No. 00-50567 Conference Calendar

RAY STEWART MARION,

Plaintiff-Appellant,

versus

THE STATE OF TEXAS; 385TH JUDICIAL DISTRICT COURT; JOHN A. ROOSA; Attorney at Law; IAN CANTACUZENE, Attorney at Law,

Defendants-Appellees.

-------------------- Appeal from the United States District Court for the Western District of Texas USDC No. MO-00-CV-80 -------------------- December 13, 2000

Before DAVIS, STEWART, and PARKER, Circuit Judges.

PER CURIAM:*

Ray Stewart Marion, Texas prisoner #755794, has filed a

motion for leave to proceed in forma pauperis (IFP) on appeal,

following the district court’s dismissal as frivolous of his

civil rights action pursuant to

42 U.S.C. § 1983

. By moving for

IFP status, Marion is challenging the district court’s

certification that IFP status should not be granted on appeal

* Pursuant to 5TH CIR. R. 47.5, the court has determined that this opinion should not be published and is not precedent except under the limited circumstances set forth in 5TH CIR. R. 47.5.4. No. 00-50567 -2-

because his appeal is not taken in good faith. See Baugh v.

Taylor,

117 F.3d 197, 202

(5th Cir. 1997).

Marion has failed to challenge specifically the district

court’s finding that his appeal was not taken in good faith and

was legally frivolous. Although this court liberally construes

pro se briefs, see Grant v. Cuellar,

59 F.3d 523, 524

(5th Cir.

1995), the court requires arguments to be briefed in order to be

preserved. Yohey v. Collins,

985 F.2d 222, 225

(5th Cir. 1993).

Because Marion has failed to address the only appealable issue,

the district court’s certification of the appeal as frivolous, he

has abandoned the issue on appeal. See

id.

Marion’s request for IFP status is DENIED, and his appeal is

DISMISSED as frivolous. See Baugh,

117 F.3d at 202

& n.24; 5TH

CIR. R. 42.2. The dismissal of this appeal as frivolous counts

as a “strike” for purposes of § 1915(g), as does the district

court’s dismissal of Marion’s complaint as frivolous.

See Adepegba v. Hammons,

103 F.3d 383, 385-87

(5th Cir. 1996).

He therefore has two “strikes” under § 1915(g).
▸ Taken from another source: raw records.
Task: estimate the ML-r²SCAN result for largely disordered LaY on an amorphous HfO2 substrate, with 7 interfacial O atoms per nm² (remark: a learned potential made the glass; this method failed a lab check).
Answer: effective work function 3.31 eV

Task: estimate the ML-r²SCAN result for crystalline W3AlN4 on an amorphous HfO2 substrate (remark: a learned potential made the glass; this method failed a lab check).
Answer: effective work function 4.20 eV

Q: What does ML-r²SCAN give for crystalline Sb3TaN4 on an amorphous Al2O3 substrate (remark: a learned potential made the glass; this method failed a lab check)?
A: The effective work function is 4.26 eV.

Q: What does ML-r²SCAN give for TiMo on an amorphous ZrO2 substrate (remark: a learned potential made the glass; this method failed a lab check)?
A: The effective work function is 3.83 eV.

Task: estimate the ML-r²SCAN result for W3Zr on an amorphous SiO2 substrate (remark: a learned potential made the glass; this method failed a lab check).
Answer: effective work function 3.86 eV

Task: estimate the ML-r²SCAN result for CdMo on an amorphous SiO2 substrate (remark: a learned potential made the glass; this method failed a lab check).
Answer: effective work function 3.81 eV

Q: What does ML-r²SCAN give for IrSn on an amorphous Al2O3 substrate (remark: a learned potential made the glass; this method failed a lab check)?
A: The effective work function is 4.38 eV.

Task: estimate the ML-r²SCAN result for Ir3Be on an amorphous HfO2 substrate, with 4.5 interfacial O atoms per nm² (remark: a learned potential made the glass; this method failed a lab check).
Answer: effective work function 4.97 eV

Q: What does ML-r²SCAN give for Co3Au on amorphous SiO2 (remark: a learned potential made the glass; this method failed a lab check)?
A: The effective work function is 4.42 eV.

Task: estimate the ML-r²SCAN result for Cu3Au on amorphous HfO2 with 4.5 O/nm² between them (remark: a learned potential made the glass; this method failed a lab check).
Answer: effective work function 5.53 eV

Q: What does ML-r²SCAN give for Cd on an amorphous ZrO2 substrate (remark: a learned potential made the glass; this method failed a lab check)?
A: The effective work function is 3.86 eV.

Q: What does ML-r²SCAN give for Ni3Sc on an amorphous Al2O3 substrate (remark: a learned potential made the glass; this method failed a lab check)?
A: The effective work function is 3.97 eV.

Q: What does ML-r²SCAN give for crystalline TcW on amorphous ZrO2 (remark: a learned potential made the glass; this method failed a lab check)?
A: The effective work function is 4.09 eV.

Task: estimate the ML-r²SCAN result for LuTc on amorphous Al2O3 (remark: a learned potential made the glass; this method failed a lab check).
Answer: effective work function 3.45 eV

Q: What does ML-r²SCAN give for crystalline Ga3AlN4 on an amorphous HfO2 substrate, with 7 interfacial O atoms per nm² (remark: a learned potential made the glass; this method failed a lab check)?
A: The effective work function is 4.54 eV.

Task: estimate the ML-r²SCAN result for crystalline NiHf on an amorphous HfO2 substrate, with 7 interfacial O atoms per nm² (remark: a learned potential made the glass; this method failed a lab check).
Answer: effective work function 3.75 eV

Q: What does ML-r²SCAN give for crystalline Ir3VC4 on an amorphous Al2O3 substrate, with 2 interfacial O atoms per nm² (remark: a learned potential made the glass; this method failed a lab check)?
A: The effective work function is 4.78 eV.

Task: estimate the ML-r²SCAN result for crystalline Os on an amorphous HfSiO4 substrate (remark: a learned potential made the glass; this method failed a lab check).
Answer: effective work function 4.95 eV

Q: What does ML-r²SCAN give for RuSr on amorphous HfSiO4 (remark: a learned potential made the glass; this method failed a lab check)?
A: The effective work function is 3.68 eV.

Task: estimate the ML-r²SCAN result for crystalline Ti3Sr on amorphous HfO2 with 2 O/nm² between them (remark: a learned potential made the glass; this method failed a lab check).
Answer: effective work function 3.35 eV

Task: estimate the ML-r²SCAN result for PtTa on amorphous HfO2 with 7 O/nm² between them (remark: a learned potential made the glass; this method failed a lab check).
Answer: effective work function 4.71 eV

Q: What does ML-r²SCAN give for TaLu3 on amorphous ZrO2 with 7 O/nm² between them (remark: a learned potential made the glass; this method failed a lab check)?
A: The effective work function is 3.50 eV.

Task: estimate the ML-r²SCAN result for Au3Zr on an amorphous Al2O3 substrate (remark: a learned potential made the glass; this method failed a lab check).
Answer: effective work function 4.31 eV

Q: What does ML-r²SCAN give for Pt3Mg on an amorphous ZrO2 substrate (remark: a learned potential made the glass; this method failed a lab check)?
A: The effective work function is 4.58 eV.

Marion is warned

that if he accumulates three “strikes” pursuant to § 1915(g), he

may not proceed IFP in any civil action or appeal filed while he

is incarcerated or detained in any facility unless he is under

imminent danger of serious physical injury. See § 1915(g).

Marion’s motion for appointment of counsel is also DENIED.

IFP DENIED; APPEAL DISMISSED AS FRIVOLOUS; STRIKE WARNING

ISSUED; MOTION FOR APPOINTMENT OF COUNSEL DENIED.